It appears that I have fallen for that that appealing facade that is promoted as Eat Street. Little did I know that this is nothing other than a Potemkin like mirage that us "white people use to show our diversity and vibrancy as a culture." I stand corrected and wish to drop my usage of this street as a way to explain my feelings about racism when it comes to redistricting.
 
Lets look instead at the Voting Rights Act and the state prepared "Use of Racial Data in Redistricting." 
 
To summarize briefly, a key point of the states guide notes that the law not only prohibits  plans whose drafters intended to discriminate based on race.
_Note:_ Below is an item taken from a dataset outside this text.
DFT results

crystal  space group  functional  bulk modulus [GPa]
Zn3Cd2S4Se  R3m, No. 160  PET-OMat-S (machine-learned potential)  58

It prohibits any plan that will result in discrimination.
 
Sounds like a nice concept. Who could possibly want discrimination? Or at a minimum, who would publicly admit to wanting it?
 
Now we just need to know the details so we can be sure that even though we don't want discrimination, we don't discriminate by accident. The government is willing to help us with this by keeping track of peoples race. For the 2000 census the option existed for those being counted to report themselves as any one of six racial categories. Now don't forget that there can be racial combinations that raise these categories to a total of 63. I particularly am wondering if I have ever met any "Non-Hispanic Some Other Race plus Non-Hispanic Some Other Race and White" person. We need to remember that there are those among us of Spanish heritage as well, whom can be any race. Then we also have to keep track of voting age versus under 18 and so on. When the government gets done with this simple exercise they are happy to report that they can give you "504 potential categories of population for each block!" Trying hard to be politically incorrect, they offer that "where there is an unusual number of people checking multiple race categories, some additional categories may be needed."
 
I would think that with 504 potential categories they would have broken us down into enough groups to keep everyone happy. I submit that if we are really trying to represent racial groups that we have not gone far enough. Think of just the Asian category. We have a good size population of Tibetans in the cities. They are here because they were driven from the homes by the Chinese, who in our wisdom we label the same category. Of course whether that American of Chinese descent is a recent immigrant form Nationalist China, Mainland China, Hong Kong or if they first came to America in the 1800's to help build the first intercontinental railroads, they are all viewed the same. Asian. They all share that Asian category with the Hindu from India and the Muslim from Pakistan. There is a category that has a tradition of similar political beliefs if I have ever seen one. Lets not forget the Japanese and how well they have gotten along with the Chinese over the centuries. I wonder how someone from the Philippines is categorized. Some are Catholic, some Muslim, some Communist. Are they considered of Spanish heritage? I'm sure they would like that, being labeled by the country that colonized them. That must make them feel special. Of course they live on an island so does that make them Pacific Islanders or Asians? Don't forget that Pacific Islanders come from islands in the Pacific unless they come from the Pacific island called Hawaii, in which case they are Native Hawaiians, unless of course they are of Spanish heritage or not Native Hawaiians but immigrants to Hawaii.
 
Now our government can see this might be getting a little confusing so they suggest a rule for allocating multiple race responses. The rules require that if there is a complaining minority they be "allocated all those who have indicated they are any part of that racial minority."
 
That makes sense. If one of my great-great-grandparents was an American Indian, and every other member of my family was White, I would be counted as Indian.
 
I stand by my belief. Racism should not be a part of redistricting. If we artificially create a ward or two that have a "minority majority" we with our best intentions have served to isolate that minority. We have put them in a racial ghetto. Council members outside those wards, if they carry racially based politics, will know that the minorities are kept in their own wards and they won't have to deal with them or any issues they might have come election time. With 504 potential categories and counting, I believe it is time to stop.
 
Lets start voting as Americans. Americans who disagree deeply on many issues, but acknowledge that we are Americans. Americans who can trace their heritage to many lands, but do that tracing from America. I'm really not so foolish as to believe Eat Street signifies the final coming together of all racial groups, the Dawning of the Age of Aquarius so to speak. I do like to fantasize however that it is more than a facade. I like to see it as a symbol of what can be if we turn ourselves from dividing us by our differences, to celebrating those differences.